That is if $X\sim exp(\theta)$ and $s\geq 0, t\geq 0$,
$$ \begin{equation*} P(X>s+t|X>t] = P[X>s]. \end{equation*} $$
This property is known as memoryless property. Exponential distribution is the only continuous distribution having a memoryless property.
Proof
$$ \begin{eqnarray*} P(X>s+t|X>t] &=& \frac{P(X>s+t,X>t)}{P(X>t)}\\ &=&\frac{P(X>s+t)}{P(X>t)}\\ &=& \frac{e^{-\theta (s+t)}}{e^{-\theta t}}\\ &=& e^{-\theta s}\\ &=& P(X>s). \end{eqnarray*} $$
Example
Suppose the lifetime of a lightbulb has an exponential distribution with rate parameter 1/100 hours. The lightbulb has been on for 50 hours. Find the probability that the bulb survives at least another 100 hours.
Solution
Let $X$ denote the lifetime of a lightbulb. $X\sim \exp(1/100)$.
The p.d.f. of $X$ is
$$ \begin{equation*} f(x)=\left\{ \begin{array}{ll} \frac{1}{100} e^{-\frac{x}{100}}, & \hbox{$x\geq 0$;} \\ 0, & \hbox{Otherwise.} \end{array} \right. \end{equation*} $$
The lightbulb has been on for 50 hours.
The probability that the bulb survives at least another 100 hours is
$$ \begin{eqnarray*} P(X>150|X>50) &=& P(X>100+50|X>50)\\ &=& P(X>100)\\ & & \quad (\text{using memoryless property})\\ &=& 1-P(X\leq 100)\\ &=& 1-(1-F(100))\\ &=& F(100)\\ &=& e^{-100/100}\\ &=& e^{-1}\\ &=& 0.367879. \end{eqnarray*} $$
Sum of independent exponential variate is gamma variates
Let $X_i$, $i=1,2,\cdots, n$ be independent identically distributed exponential random variates with parameter $\theta$. Then the $\sum_{i=1}^n X_i$ follows gamma distribution.
Proof
The moment generating function of $X_i$ is
$$ \begin{equation*} M_{X_i}(t) = \bigg(1- \frac{t}{\theta}\bigg)^{-1}, \text{ (if $t<\theta$}) \end{equation*} $$
Let $Z = \sum_{i=1}^n X_i$.
Remember that the moment generating function of a sum of mutually independent random variables is just the product of their moment generating functions.

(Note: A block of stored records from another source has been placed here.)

# The orderings of TaTi4NbVPS16Cl4 on framework F2

The nominal charges in TaTi4NbVPS16Cl4 are Ta +5, Ti +4, Nb +5, V +5, P +5, S -2 and Cl -1. This lists ways in which its elements can be arranged on one framework, each relaxed, atoms and cell together. These energies come from a learned interatomic potential, not from DFT, and are for static structures at zero pressure.

Framework F2 was taken from state S19. In its cell of 56 atoms, P, Ti, V, Nb and Ta share sites, which gives 32432400 arrangements. With the shared sites taken as alike it has space group Cm, and 2 symmetry operations map the cell on itself. 1258 distinct ones were relaxed. A lattice cluster expansion proposed most of them, by importance sampling, but every energy is the potential's own.

The mean cell, in Å and degrees: a 9.362, b 10.841, c 12.154, α 108.4, β 96.0, γ 106.4
Its other atoms, in fractional coordinates:
S 0.974 0.025 0.752
S 0.401 0.356 0.624
S 0.699 0.184 0.813
S 0.677 0.202 0.565
S 0.994 0.167 0.674
S 0.380 0.219 0.707
S 0.631 0.852 0.762
S 0.994 0.783 0.868
S 0.723 0.776 0.502
S 0.650 0.607 0.878
S 0.448 0.934 0.563
S 0.927 0.451 0.815
S 0.744 0.918 0.423
S 0.631 0.466 0.957
S 0.341 0.996 0.836
S 0.745 0.532 0.618
S 0.477 0.529 0.255
S 0.900 0.857 0.125
S 0.197 0.684 0.314
S 0.177 0.702 0.066
S 0.493 0.667 0.173
S 0.880 0.717 0.205
S 0.134 0.351 0.264
S 0.497 0.283 0.369
S 0.228 0.279 0.005
S 0.151 0.107 0.377
S 0.949 0.434 0.063
S 0.425 0.949 0.316
S 0.244 0.418 0.924
S 0.127 0.964 0.454
S 0.838 0.496 0.334
S 0.241 0.032 0.115
Cl 0.876 0.106 0.015
Cl 0.782 0.141 0.289
Cl 0.596 0.238 0.089
Cl 0.043 0.393 0.544
Cl 0.374 0.604 0.512
Cl 0.287 0.641 0.795
Cl 0.093 0.738 0.585
Cl 0.535 0.892 0.044
The shared sites:
1 0.983 0.263 0.884
2 0.896 0.626 0.993
3 0.765 0.353 0.455
4 0.594 0.030 0.911
5 0.728 0.012 0.633
6 0.647 0.373 0.743
7 0.005 0.598 0.709
8 0.375 0.811 0.692
9 0.479 0.760 0.385
10 0.398 0.130 0.492
11 0.263 0.847 0.949
12 0.090 0.526 0.413
13 0.228 0.516 0.135
14 0.145 0.872 0.245
15 0.493 0.091 0.205
16 0.882 0.313 0.194

Each line gives the elements on the shared sites in that order, the space group before relaxing if it isn't P1, the number of arrangements that symmetry makes the same as this one, the relaxed volume in Å³/atom, and the energy in meV per atom above the lowest state of TaTi4NbVPS16Cl4 that the search found. These are the 100 lowest of the 1258, in no order.

Ti Ti V Ti Nb Ti P Ti Ti Ta V Ti Nb Ta P Ti, ×2, 19.61, +6.3
Ti Ti Ti Ti Ti Nb P Ti Ti Nb V Ti Ta Ta P V, ×2, 19.60, +6.7
Ti Nb V Ti Ta Ti P Ti Ti Ti Ti Ti Ta Nb P V, ×2, 19.59, +6.1
Ti Ti V Ti Ta Ti P V Ti Nb Ti Ti Nb Ta P Ti, ×2, 19.60, +7.3
Ti Ti Ti Ti Ta Ti P Ti Ti Nb V V Ta Nb P Ti, ×2, 19.61, +5.8
Ti Nb V Ti Ta Ti P Ti Ti Ti V Ti Ta Nb P Ti, ×2, 19.65, +0.3
Ti Ta V V Ta Ti P Ti Ti Nb Ti Ti Ti Nb P Ti, ×2, 19.60, +7.3
Ti Nb Ti V Ta Ti P Ti Ti Ti Ti V Ta Nb P Ti, ×2, 19.59, +7.6
Ti Nb V V Nb Ta P Ti Ti Ti Ti Ti Ti Ta P Ti, ×2, 19.59, +6.8
Ti Ti V Ti Nb Ta P Ti Ti Nb V Ti Ti Ta P Ti, ×2, 19.62, +3.4
Ti Nb V Ti Ti Ti P Ti Ti Nb V Ti Ta Ta P Ti, ×2, 19.63, +6.2
Nb Ti V Ti Nb Ti P Ti Ti Ta V Ti Ta Ti P Ti, ×2, 19.63, +6.8
Ti Ta V Ti Nb Ti P V Ti Ta Ti Ti Ti Nb P Ti, ×2, 19.59, +6.9
Ti Ti V Ti Nb Ta P Ti Ti Ti V Ti Nb Ta P Ti, ×1, 19.61, +4.6
Ti Nb V Ti Nb Ta P Ti Ti Ti V Ti Ti Ta P Ti, ×2, 19.61, +2.9
Ti Ta V Ti Nb Ta P Ti Ti Nb V Ti Ti Ti P Ti, ×2, 19.62, +4.5
Ti Nb V Ti Ta Nb P Ti Ti Ta V Ti Ti Ti P Ti, ×2, 19.63, +4.3
Ti Ta V Ti Ti Nb P Ti Ti Ta V Ti Ti Nb P Ti, ×1, 19.63, +5.5
Ti Ti Ti Ti Ta Nb P V Ti Nb Ti Ti Ta Ti P V, ×2, 19.59, +7.5
Ti Ti V Ti Ta Ti P Ti Ti Nb V Ti Ta Nb P Ti, ×2, 19.65, +2.4
Ti Ti V Ti Nb Ta P Ti Ti Nb V Ti Ta Ti P Ti, ×2, 19.64, +1.6
Ti Ti V Ti Ti Nb P Ti Ti Ta V Ti Ta Nb P Ti, ×2, 19.63, +5.1
Ti Nb V V Ta Ti P Ti Ti Ti Ti Ti Ta Nb P Ti, ×2, 19.62, +4.0
Ti Nb Ti Ti Ta Ti P Ti Ti Ti V V Ta Nb P Ti, ×2, 19.63, +3.4
Ti Ta V Ti Nb Ti P Ti Ti Ta V Ti Nb Ti P Ti, ×1, 19.63, +4.6
Nb Ti V Ti Ta Ti P Ti Ti Ti V Ti Ta Nb P Ti, ×2, 19.63, +7.0
Ti Nb Ti Ti Ti Ti P Ti Ti Ta V Ti Ta Nb P V, ×2, 19.61, +6.6
Ti Ti V Ti Ta Nb P Ti Ti Nb V Ti Ti Ta P Ti, ×2, 19.63, +3.1
Ti Ti Ti Ti Ta Nb P Ti Ti Ti V V Nb Ta P Ti, ×2, 19.61, +6.9
Ti Ta V Ti Ta Nb P Ti Ti Ti V Ti Nb Ti P Ti, ×2, 19.63, +3.6
Nb Ta V Ti Nb Ti P Ti Ti Ti V Ti Ti Ta P Ti, ×2, 19.62, +6.4
Ti Ti V Ti Ta Ta P Ti Ti Ti V Ti Nb Nb P Ti, ×2, 19.64, +3.5
Ti Nb V Ti Ta Ti P Ti Nb Ti V Ti Ta Ti P Ti, ×2, 19.63, +7.1
Ta Nb V Ti Ta Ti P Ti Ti Ti V Ti Ti Nb P Ti, ×2, 19.63, +7.0
Ti Ti V Ti Nb Ti P Ti Ti Nb V Ti Ta Ta P Ti, ×2, 19.63, +3.7
Ti Ta V Ti Nb Ti P Ti Ti Nb V Ti Ti Ta P Ti, ×2, 19.62, +4.4
Ti Ta V Ti Nb Ti P Ti Ti Ti V Ti Nb Ta P Ti, ×2, 19.61, +4.8
Ti Nb V Ti Ta Ti P Ti Nb Ti V Ti Ti Ta P Ti, ×2, 19.63, +5.9
Ti Nb V Ti Ti Ta P Ti Ti Nb V Ti Ta Ti P Ti, ×2, 19.63, +5.0
Ti Nb V Ti Ta Ti P Ti Ta Ti V Ti Ti Nb P Ti, ×2, 19.63, +7.0
Ti Ti Ti Ti Ta Ta P Ti Ti Ti V V Nb Nb P Ti, ×2, 19.61, +7.2
Ti Ti V Ti Ta Nb P Ti Ti Nb Ti Ti Ta Ti P V, ×2, 19.60, +6.1
Ti Ta V Ti Ti Ta P Ti Ti Nb V Ti Nb Ti P Ti, ×2, 19.61, +4.1
Ti Ti V Ti Ti Nb P Ti Nb Ta V Ti Ta Ti P Ti, ×2, 19.63, +5.8
Ti Ta V Ti Nb Ti P Ti Ti Nb V Ti Ta Ti P Ti, ×2, 19.64, +3.6
Ti Nb V Ti Ta Ti P Ti Ti Ta V Ti Ti Nb P Ti, ×2, 19.62, +2.8
Ti Ti V Ti Ta Ti P Ti Ti Ta V Ti Nb Nb P Ti, ×2, 19.62, +3.5
Ti Nb Ti Ti Ta Nb P Ti Ti Ti V V Ta Ti P Ti, ×2, 19.62, +6.1
Ti Ta V Ti Ta Nb P Ti Ti Nb V Ti Ti Ti P Ti, ×2, 19.64, +3.1
Ti Nb V Ti Nb Ta P Ti Ti Ta V Ti Ti Ti P Ti, ×2, 19.61, +5.4
Ti Nb V Ti Ta Ti P Ti Ti Nb V Ti Ta Ti P Ti, ×1, 19.64, +4.8
Ti Ti V Ti Ta Nb P Ti Ti Ta V Ti Ti Nb P Ti, ×2, 19.63, +6.1
Ti Ta V Ti Nb Ti P Ti Ta Ti V Ti Ti Nb P Ti, ×2, 19.63, +6.6
Ti Nb V Ti Ti Nb P Ti Ti Ta V Ti Ta Ti P Ti, ×2, 19.62, +3.1
Ti Ta V Ti Ta Ti P Ti Ti Nb V Ti Nb Ti P Ti, ×2, 19.64, +3.4
Ti Ta V Ti Nb Ti P Ti Nb Ti V Ti Ti Ta P Ti, ×2, 19.61, +6.4
Ti Ti V Ti Ti Ta P Ti Nb Ti V Ti Nb Ta P Ti, ×2, 19.64, +6.9
Ti Ta V Ti Ta Ti P V Ti Nb Ti Ti Ti Nb P Ti, ×2, 19.60, +7.1
Ti Ta V Ti Nb Nb P Ti Ti Ti V Ti Ti Ta P Ti, ×2, 19.61, +4.3
Ti Ti V Ti Nb Ta P V Ti Nb Ti Ti Ta Ti P Ti, ×2, 19.61, +4.8
Ti Ti Ti Ti Ta Ti P Ti Ti Ta V Ti Nb Nb P V, ×2, 19.59, +7.2
Ti Ta V V Nb Nb P Ti Ti Ti Ti Ti Ta Ti P Ti, ×2, 19.59, +7.1
Ti Ti V Ti Nb Ta P Ti Nb Ta V Ti Ti Ti P Ti, ×2, 19.63, +7.4
Ti Ta V Ti Nb Ti P Ti Ti Ta V Ti Ti Nb P Ti, ×2, 19.61, +2.9
Ti Ti V V Nb Ti P Ti Ti Ta Ti Ti Ta Nb P Ti, ×2, 19.61, +7.3
Ti Ta V V Nb Ti P Ti Ti Ta Ti Ti Ti Nb P Ti, ×2, 19.59, +7.2
Ti Nb Ti Ti Ta Nb P Ti Ti Ti V Ti Ta Ti P V, ×2, 19.62, +6.0
Ti Nb V Ti Ta Ti P V Ti Ti Ti Ti Ta Nb P Ti, ×2, 19.63, +4.1
Ti Ti V Ti Ta Ti P Ti Ti Nb V Ti Nb Ta P Ti, ×2, 19.62, +3.5
Ta Ta V Ti Nb Ti P Ti Ti Ti V Ti Ti Nb P Ti, ×2, 19.63, +6.8
Ti Ti V Ti Nb Ta P Ti Ti Ti V Ti Ta Nb P Ti, ×2, 19.64, +3.5
Ti Ta V Ti Nb Ti P Ti Nb Ti V Ti Ta Ti P Ti, ×2, 19.62, +7.0
Ti Ta V Ti Nb Ta P Ti Ti Ti V Ti Ti Nb P Ti, ×2, 19.62, +4.2
Ti Ti Ti Ti Ti Ta P Ti Ti Nb V Ti Nb Ta P V, ×2, 19.58, +7.1
Ti Ti V Ti Nb Nb P Ti Ti Ta V Ti Ta Ti P Ti, ×2, 19.64, +1.6
Ti Nb V Ti Ta Nb P V Ti Ti Ti Ti Ti Ta P Ti, ×2, 19.60, +7.2
Ti Ti V Ti Ti Ta P Ti Ti Nb V Ti Ta Nb P Ti, ×2, 19.63, +3.1
Ti Ti V Ti Ta Ta P Ti Ti Nb V Ti Nb Ti P Ti, ×2, 19.63, +1.9
Ti Ta V Ti Ti Ta P Ti Ti Nb V Ti Ti Nb P Ti, ×2, 19.61, +5.9
Ti Ti V Ti Nb Ta P Ti Nb Ti V Ti Ti Ta P Ti, ×2, 19.63, +6.5
Ti Nb V Ti Ta Ti P V Ti Ta Ti Ti Ti Nb P Ti, ×2, 19.60, +6.4
Ti Nb V Ti Ti Nb P Ti Ti Ti V Ti Ta Ta P Ti, ×2, 19.63, +4.3
Ti Ta Ti V Ta Ti P Ti Ti Ti V Ti Nb Nb P Ti, ×2, 19.58, +7.5
Ti Nb V Ti Ta Ti P Ti Ti Ti Ti V Ta Nb P Ti, ×2, 19.60, +6.1
Ti Nb Ti V Ta Ti P Ti Ti Ti V Ti Ta Nb P Ti, ×2, 19.60, +6.1
Ti Ta V Ti Ti Ti P Ti Ti Ta V Ti Nb Nb P Ti, ×2, 19.62, +3.4
Ti Ti V Ti Nb Ta P Ti Ti Ta V Ti Ti Nb P Ti, ×2, 19.62, +5.4
Ti Ti V Ti Nb Nb P Ti Ti Ta Ti Ti Ta Ti P V, ×2, 19.58, +7.6
Ti Ti V Ti Ta Nb P Ti Ti Ti V Ti Ta Nb P Ti, ×1, 19.64, +4.8
Ti Ta V Ti Ti Nb P Ti Ti Nb V Ti Ti Ta P Ti, ×2, 19.65, +4.9
Ti Ti V Ti Ti Nb P Ti Ti Nb V Ti Ta Ta P Ti, ×2, 19.64, +2.9
Ti Ti V Ti Nb Nb P Ti Ti Ta V Ti Ti Ta P Ti, ×2, 19.61, +4.4
Ti Nb V Ti Ta Nb P V Ti Ti Ti Ti Ta Ti P Ti, ×2, 19.61, +5.9
Ti Nb Ti Ti Ta Ti P Ti Ti Ti V Ti Ta Nb P V, ×2, 19.63, +3.3
Ti Ta Ti Ti Ta Ti P Ti Ti Ti V Ti Nb Nb P V, ×2, 19.62, +4.7
Ti Ti V Ti Nb Ta P Ti Nb Ti V Ti Ta Ti P Ti, ×2, 19.62, +6.7
Ti Ti Ti Ti Nb Nb P Ti Ti Ta V V Ta Ti P Ti, ×2, 19.61, +5.7
Ti Ta V Ti Ta Ti P Ti Nb Ti V Ti Ti Nb P Ti, ×2, 19.64, +5.9
Ti Ti V V Nb Nb P Ti Ti Ta Ti Ti Ta Ti P Ti, ×2, 19.61, +4.8
Ti Ta V Ti Nb Ti P Ti Ti Ti V Ti Ta Nb P Ti, ×2, 19.63, +1.9

A sample of 1,258 orderings of P/Ti/V/Nb/Ta in the 56-atom cell of framework F2, weighted towards low energies, lies from +0.3 to +131.5 meV/atom once relaxed. The special quasirandom structure lies at +72.0.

Then the moment generating function of $Z$ is
$$ \begin{eqnarray*} M_Z(t) &=& \prod_{i=1}^n M_{X_i}(t)\\ &=& \prod_{i=1}^n \bigg(1- \frac{t}{\theta}\bigg)^{-1}\\ &=& \bigg[\bigg(1- \frac{t}{\theta}\bigg)^{-1}\bigg]^n\\ &=& \bigg(1- \frac{t}{\theta}\bigg)^{-n}. \end{eqnarray*} $$
which is the moment generating function of gamma distribution with parameter $\theta$ and $n$. Hence, using Uniqueness Theorem of MGF $Z$ follows $G(\theta,n)$ distribution.